UK Government Extends Crucial Accounting Measures for Local Authorities

1 April 2025 at 4:31 pm (Europe/London)Regulations

In a move to bolster local authority finances, the UK Government has amended the Local Authorities (Capital Finance and Accounting) (England) Regulations 2003. This change, effective through the new 2025 regulations, extends pivotal accounting measures until 2029, aimed at stabilizing financial reporting practices amidst ongoing challenges.

Key Changes Explained

The regulations primarily adjust two significant areas:

  1. Fair Value Gains and Losses on Pooled Investment Funds: Initially introduced in 2018, regulation 30K allowed councils to bypass certain International Financial Reporting Standards (IFRS 9) requirements. This was to prevent abrupt financial strain due to fluctuating investment values. Originally set to expire in 2023, then extended to 2025, this regulation will now continue for existing investments until 2029. However, new investments from April 2024 must adhere to IFRS 9, ensuring a gradual shift towards full compliance.

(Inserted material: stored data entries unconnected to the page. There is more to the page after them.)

Calculated properties

Formula; Space group; System; Functional; Change in cell volume [%]
tetragonal Pb1 Sn2 Te4 Zn1; #99; under 2 GPa; DFT-r2SCAN; -4.765
tetragonal C4 Cu2 K1 Rb1; #115; under 4 GPa; DFT-HSE06; -17.85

Simulation summary

## rhombohedral GdYBi$_2$ in R-3m
PBEsol+U results
mean Fermi speed: 6.770 10⁵ m/s
largest on-site spin moment: 7.094 μB

## orthorhombic Si$_2$CGe in Pmm2
PET-MAD-S 1.6 (machine-learned potential) results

  2. Accounting for Infrastructure Assets: Regulation 30M, introduced in 2022, addresses accounting issues related to infrastructure assets such as highways and bridges. It provides a simplified approach to overcome audit delays caused by insufficient historical data. This regulation, crucial for timely financial reporting, is also extended to 2029.

Why the Extensions?

The extensions respond to concerns from local authorities about the financial and operational impacts of reverting to full compliance with IFRS 9 and traditional accounting methods. Consultations showed significant support for maintaining these measures, with 87% of respondents favoring the continuation of the infrastructure asset override.

Implications for Local Authorities

Local authorities will benefit from additional time to align their accounting practices with the updated standards without immediate financial disruption. This is particularly relevant for investments and infrastructure management, where historical data deficits have previously hampered audit processes.

Looking Forward

The government aims to use this extension period to develop long-term solutions for the challenges in local authority audits and accounting practices. While no formal guidance will be issued, the Chartered Institute of Public Finance and Accountancy (CIPFA) will continue to provide relevant updates through its Code of Practice.

In summary, these regulatory amendments are designed to provide local authorities with breathing room to adapt to new financial reporting standards, ensuring stability and continuity in public financial management.